Task details: According to the forum posts about camper roof cables, what does lowering the top so that pressure is on the safety bar take tension off?

When the cable broke, was it where the cable turns the bend under the upper half?
I ask bc I am worried that this bend could be a high stress point. I work with bicycles and on brake and shifter cables anytime there is a tight bend over something then the result is always a broken cable down the line.

Others have said it, I say again:
When the top is not resting in the down position, anywhere between slightly raised and fully raised, then there is tension on the cables. Always! Lowering the top so pressure is on the safety bar does NOTHING and involves IN NO WAY the cables. All that does is take tension off the hydraulic system, not the cable system.
The hydraulic system moves the cables. Resting the hydraulic system has zero effect on the cables, the cables are always attached to and always holding up the top unless you have fully lowered the top to the down and closed position.
The hydraulic system is 100% capable of supporting the weight of the top. Unless a pipe or valve burst it is fine to let the hydraulic system support.
All the safety bar does is ensure that if something does burst that the hydraulic ram remains in the up position, so camper does not crash down.
There is always tension on the cables.
That said, the cables can support way more weight that that roof, 5 roofs even.
Think of bridges made of cables, they are under tension for over 100 years.

2nd on removing the trim to oil the cable.
Also, do not remove the top, or lift if higher when replacing a cable, totally unnecessary. Remove the trim as stated before.

If you make a cable, bolt the loop end to the upper, then run the cable towards the other end, threading it through the pulleys.
Loop it at the frame end where it ends and is adjusted, and make sure it is the right length before making the final cut.
You will have probably used an i-bolt at the frame, and maybe a big one and had to drill out the frame hold bigger.

Source material:
The two states' parabolas cross 0.35 eV up, which is the classical barrier to capture without light. Any error in HSE06's gap passes into these energies.", "At a charge of +5, +3, +1, −1 and −3 at least one starting structure didn't settle, or rearranged the whole cell, and is left out. Where Ta has a partly filled d or f shell, its levels are less sure, since r²SCAN misplaces such a shell. The spin isn't settled, since with three unpaired electrons the charge of +2 lies only about 0.12 eV higher than with one; and with two unpaired electrons the charge of −1 lies only about 0.14 eV higher than with none.", "These further numbers aren't settled. Another state at a charge of +3 isn't counted, since the whole cell rearranged. If it is counted, then by r²SCAN+rVV10's own states, at +5, +4, +3, +2, +1, 0, −1, −2 and −3, (+4/+3) lies 0.39 eV above the valence-band top, and (+3/+2) lies 0.44 eV above the valence-band top.", "The chemical potentials rest on energies at 0 K in r²SCAN+rVV10, by our DFT code, of the elements, the host and any competing phases, each relaxed within its symmetry and searched for lower magnetic states in small cells. Those phases were picked from lists of known and predicted crystals by earlier calculations and learned potentials' estimates, so one may have been missed. Unmeasured cells that seem to be only the host with a little of the guest weren't counted."], "on HSE06": ["The defect's levels aren't settled, since at a charge of +3 the whole cell rearranged. Started from the same rearrangement, the perfect supercell gains nothing that matters in PBEsol, so the rearrangement is the defect's own, and reaches too far for this cell. The study goes on without counting those runs of the defect, so none of the numbers below is settled.", "Our DFT code then relaxed the perfect cell and 16 of the defect's structures in HSE06, on the same lattice but without dispersion forces. The perfect cell's atoms moved by up to 0.03 Å, which gained 0.04 eV, and the defect's structures were given the same moves beforehand. The valence-band top is the perfect cell's highest level, moved by HSE06's step from its k-point to the true top. The gap of 2.31 eV is HSE06's by our DFT code on r²SCAN's structure, plus the 0.04 eV by which relaxing widened it at the cell's k-point.", "At each structure's end our DFT code searched for a lower electronic state, with the net spin free. The atoms were held in that search, so it can miss a state that is lower only once they have moved. For the states that count it found none more than 0.03 eV lower.", "At a charge of +2 the defect was also relaxed from the structure and spin that it has in DD-RSH-CAM, which gave no clearly lower state that it holds tightly.", "As the Fermi level rises through the gap, the defect's charge goes from +4 to +3, then +2, then +1, then 0, then −1, then −3. (+4/+3) lies 0.34 eV above the valence-band top and 1.97 eV below the conduction-band bottom. (+3/+2) lies 0.49 eV above the valence-band top and 1.82 eV below the conduction-band bottom. (+2/+1) lies 1.00 eV above the valence-band top and 1.31 eV below the conduction-band bottom. (+1/0) lies 1.21 eV above the valence-band top and 1.10 eV below the conduction-band bottom. (0/−1) lies 1.83 eV above the valence-band top and 0.48 eV below the conduction-band bottom. (−1/−3) lies 1.91 eV above the valence-band top and 0.40 eV below the conduction-band bottom. It takes more than one electron at once (negative U), and there the charge −2 lies 0.15 eV higher.", "Counting from the valence-band top, the study from r²SCAN+rVV10's energies, in HSE06's gap of 2.27 eV on r²SCAN's structure, has (+4/+2) at 0.41 eV; (+2/+1) at 0.93 eV; (+1/0) at 1.13 eV; (0/−1) at 1.67 eV; (−1/−3) at 1.80 eV.", "At a charge of +3, with two unpaired electrons and 71% of the atoms' spin on one Ta, it has 4 Se at 2.49 to 2.70 Å, 1 As at 2.80 Å and 2 Ge at 2.95 to 3.01 Å. At a charge of +4, with one unpaired electron and 74% of the atoms' spin on one Ta, it has 4 Se at 2.41 to 2.53 Å. At a charge of +2, with one unpaired electron and 68% of the atoms' spin on one Ta, it has 2 Ge at 2.50 to 2.87 Å, 4 Se at 2.50 to 2.70 Å and 1 As at 2.97 Å. At a charge of +1, it has 2 Ge at 2.50 to 2.53 Å, 4 Se at 2.55 to 2.75 Å and 1 As at 2.94 Å. At a charge of 0, with one unpaired electron and 67% of the atoms' spin on one Ta, it has 4 Se at 2.48 to 2.76 Å, 2 Ge at 2.54 to 2.58 Å and 1 As at 2.75 Å, and one As atom has moved 0.9 Å away from it.", "The defect's own relaxation in HSE06 gained 0.03 eV at +5, 0.02 eV at +4, 0.03 eV at +3, 0.05 eV at +2, 0.05 eV at +1, 0.04 eV at 0, 0.03 eV at −1, 0.03 eV at −2 and 0.03 eV at −3.", "At a charge of 0 the defect can capture a hole from the valence-band top, which frees 1.21 eV. Its luminescence isn't settled, since its levels aren't, so these numbers are only for information. The atoms then move, by 9.1 amu^½ Å in mass-weighted distance, and give 0.20 eV to phonons, so the emission peaks at 1.01 eV. Of that relaxation, 0.04 eV is the correction for the cell's size, mostly for the ions' polarisation beyond it. The motion and its forces are only those within the cell. By the forces that set off that motion, the phonons' mean energy is 14 meV, and so the Huang–Rhys factor is 14. That makes the band 0.12 eV wide at half its height in the cold, and 0.24 eV at 300 K. The two states' parabolas cross 1.3 eV up, which is the classical barrier to capture without light. Any error in HSE06's gap passes into these energies.", "At a charge of +5, +3, +1, −1 and −3 at least one starting structure didn't settle, or rearranged the whole cell, and is left out. Where Ta has a partly filled d or f shell, its levels are less sure, since its starting structures and spins come from semilocal functionals, and a hybrid too can misplace such a shell.", "These further numbers aren't settled. Another state at a charge of +3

Output for this task: The hydraulic system.